Because anything goes without government regulation, she (the producer) starts to conduct competitive strategy that kills her competitors through dirty practice, supported by her wealth. For example, she sells her products at price below cost of production. She would suffer loss, but she can bear it, thanks to her already accumulated wealth. At such price, all competitors would lose and go bankrupt. Except she, who has the largest capital. After the competitors go bankrupt, with her monopoly power, she increases her product's price very steeply.Let me restate my take on predatory pricing: as long as there is no government regulation discriminating other producers, I don't see it as a problem --or dirty practice. And letting the market work will set the price back at producer's normal profit level. But you can not see that in Kwik's story because it was not yet finished and the next part of the story was omitted either by error or incomprehension.
The supernormal profit from after-predatory pricing monopoly power will attract the old producers and new producers to enter the market, as long as there is no government restriction. This will keep the price down again.
Also, any monopolist is subject to the consumer's demand -if you look at demand function in a monopolistic market, it's downward sloping.

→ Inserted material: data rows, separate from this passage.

According to r²SCAN, monoclinic In<sub>5</sub>Mg<sub>6</sub>Zn (space group P2/m, no. 10) has an elastic stiffness constant C<sub>46</sub> of -5.8 GPa.
At the r2SCAN+rVV10 level, monoclinic AsAuTe (space group Cm, no. 8) shows an elastic stiffness constant C<sub>44</sub> of 3.0 GPa, an elastic stiffness constant C<sub>55</sub> of 11.4 GPa, an elastic stiffness constant C<sub>66</sub> of 7.3 GPa, an elastic stiffness constant C<sub>15</sub> of -5.0 GPa, an elastic stiffness constant C<sub>25</sub> of -4.1 GPa and an elastic stiffness constant C<sub>35</sub> of -2.0 GPa.
At the r²SCAN level, cubic Pd<sub>7</sub>Sc (space group Fm-3m, no. 225) shows an elastic stiffness constant C<sub>11</sub> of 210 GPa, an elastic stiffness constant C<sub>12</sub> of 154 GPa and an elastic stiffness constant C<sub>44</sub> of 85.3 GPa.
At the r2SCAN+rVV10 level, orthorhombic Ba<sub>2</sub>GaS<sub>5</sub>Sn (space group Cmc2<sub>1</sub>, no. 36) shows an elastic stiffness constant C<sub>11</sub> of 85.0 GPa, an elastic stiffness constant C<sub>12</sub> of 39.8 GPa, an elastic stiffness constant C<sub>13</sub> of 46.8 GPa, an elastic stiffness constant C<sub>22</sub> of 56.9 GPa, an elastic stiffness constant C<sub>23</sub> of 37.5 GPa and an elastic stiffness constant C<sub>33</sub> of 53.3 GPa.
At the r²SCAN level, monoclinic InO<sub>6</sub>SbSr<sub>2</sub> (space group C2/m, no. 12) shows an elastic stiffness constant C<sub>46</sub> of -3.3 GPa.
According to r²SCAN, cubic BrMoS (space group F-43m, no. 216) has an elastic stiffness constant C<sub>11</sub> of 95.6 GPa, an elastic stiffness constant C<sub>12</sub> of 39.8 GPa and an elastic stiffness constant C<sub>44</sub> of 43.9 GPa.
According to r²SCAN, triclinic F<sub>6</sub>GeSn<sub>2</sub> (space group P-1, no. 2) has an elastic stiffness constant C<sub>44</sub> of 5.8 GPa, an elastic stiffness constant C<sub>55</sub> of 7.6 GPa, an elastic stiffness constant C<sub>66</sub> of 11.1 GPa, an elastic stiffness constant C<sub>14</sub> of -0.9 GPa, an elastic stiffness constant C<sub>15</sub> of -3.2 GPa and an elastic stiffness constant C<sub>16</sub> of -0.2 GPa.
According to r2SCAN+rVV10, monoclinic BaCaLa<sub>2</sub>Se<sub>4</sub> (space group P2/m, no. 10) has an elastic stiffness constant C<sub>11</sub> of 102 GPa, an elastic stiffness constant C<sub>12</sub> of 31.5 GPa, an elastic stiffness constant C<sub>13</sub> of 46.4 GPa, an elastic stiffness constant C<sub>22</sub> of 100 GPa, an elastic stiffness constant C<sub>23</sub> of 45.6 GPa and an elastic stiffness constant C<sub>33</sub> of 85.3 GPa.
At the r²SCAN level, tetragonal Al<sub>9</sub>Hf<sub>2</sub>Sc (space group P4/mmm, no. 123) shows an elastic stiffness constant C<sub>11</sub> of 200 GPa, an elastic stiffness constant C<sub>12</sub> of 60.9 GPa, an elastic stiffness constant C<sub>13</sub> of 60.2 GPa, an elastic stiffness constant C<sub>33</sub> of 198 GPa, an elastic stiffness constant C<sub>44</sub> of 79.4 GPa and an elastic stiffness constant C<sub>66</sub> of 81.1 GPa.
According to r2SCAN+rVV10, monoclinic C<sub>6</sub>H<sub>4</sub>BO<sub>2</sub>Br (space group C2/c, no. 15) has an elastic stiffness constant C<sub>11</sub> of 26.0 GPa, an elastic stiffness constant C<sub>12</sub> of 0.9 GPa, an elastic stiffness constant C<sub>13</sub> of 3.4 GPa, an elastic stiffness constant C<sub>22</sub> of 42.2 GPa, an elastic stiffness constant C<sub>23</sub> of 4.4 GPa and an elastic stiffness constant C<sub>33</sub> of 19.4 GPa.
According to r²SCAN, trigonal BiO<sub>6</sub>SrTe (space group P-31c, no. 163) has an elastic stiffness constant C<sub>11</sub> of 181 GPa, an elastic stiffness constant C<sub>12</sub> of 106 GPa, an elastic stiffness constant C<sub>13</sub> of 49.6 GPa, an elastic stiffness constant C<sub>33</sub> of 79.6 GPa, an elastic stiffness constant C<sub>44</sub> of 38.7 GPa and an elastic stiffness constant C<sub>15</sub> of 11.1 GPa.
According to r2SCAN+rVV10, monoclinic CrPtTe<sub>4</sub> (space group P2/m, no. 10) has an elastic stiffness constant C<sub>46</sub> of 9.5 GPa.
According to r2SCAN+U, orthorhombic CoO<sub>4</sub>Sb (space group Cmmm, no. 65) has an elastic stiffness constant C<sub>11</sub> of 555 GPa, an elastic stiffness constant C<sub>12</sub> of 22.9 GPa, an elastic stiffness constant C<sub>13</sub> of 133 GPa, an elastic stiffness constant C<sub>22</sub> of 460 GPa, an elastic stiffness constant C<sub>23</sub> of 159 GPa and an elastic stiffness constant C<sub>33</sub> of 533 GPa.
According to r2SCAN+rVV10, triclinic C<sub>18</sub>H<sub>34</sub>CoN<sub>4</sub>O<sub>14</sub> (space group P-1, no. 2) has an elastic stiffness constant C<sub>24</sub> of -0.8 GPa, an elastic stiffness constant C<sub>25</sub> of 1.7 GPa, an elastic stiffness constant C<sub>26</sub> of -3.9 GPa, an elastic stiffness constant C<sub>34</sub> of -2.7 GPa, an elastic stiffness constant C<sub>35</sub> of 5.5 GPa and an elastic stiffness constant C<sub>36</sub> of -3.5 GPa.
According to r²SCAN, Sr2Mg3H10 (space group C2/m) has an elastic stiffness constant C<sub>46</sub> of 2.1 GPa.
According to r²SCAN, monoclinic AgFeSc<sub>3</sub> (space group P2<sub>1</sub>/m, no. 11) has an elastic stiffness constant C<sub>46</sub> of -1.5 GPa.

Thus, first, charging higher price means lower quantity demanded. Second, consumers do not solely look at a single product, she will always take into account the substitutes. For instance, if the price of espresso goes crazy, even a coffee freak like me will switch to teh botol. As a result, the predator needs to consider a whole arrays of competitors.
Where do I get this idea from? Econ 101 textbook. And by the way, the textbook always states that what matters for economic agent's decision is the marginal cost and marginal revenue (or benefit), not accumulated wealth.
Your baristas talked about this misleading op-ed during the break, and perhaps Ap will join me to serve you his comment.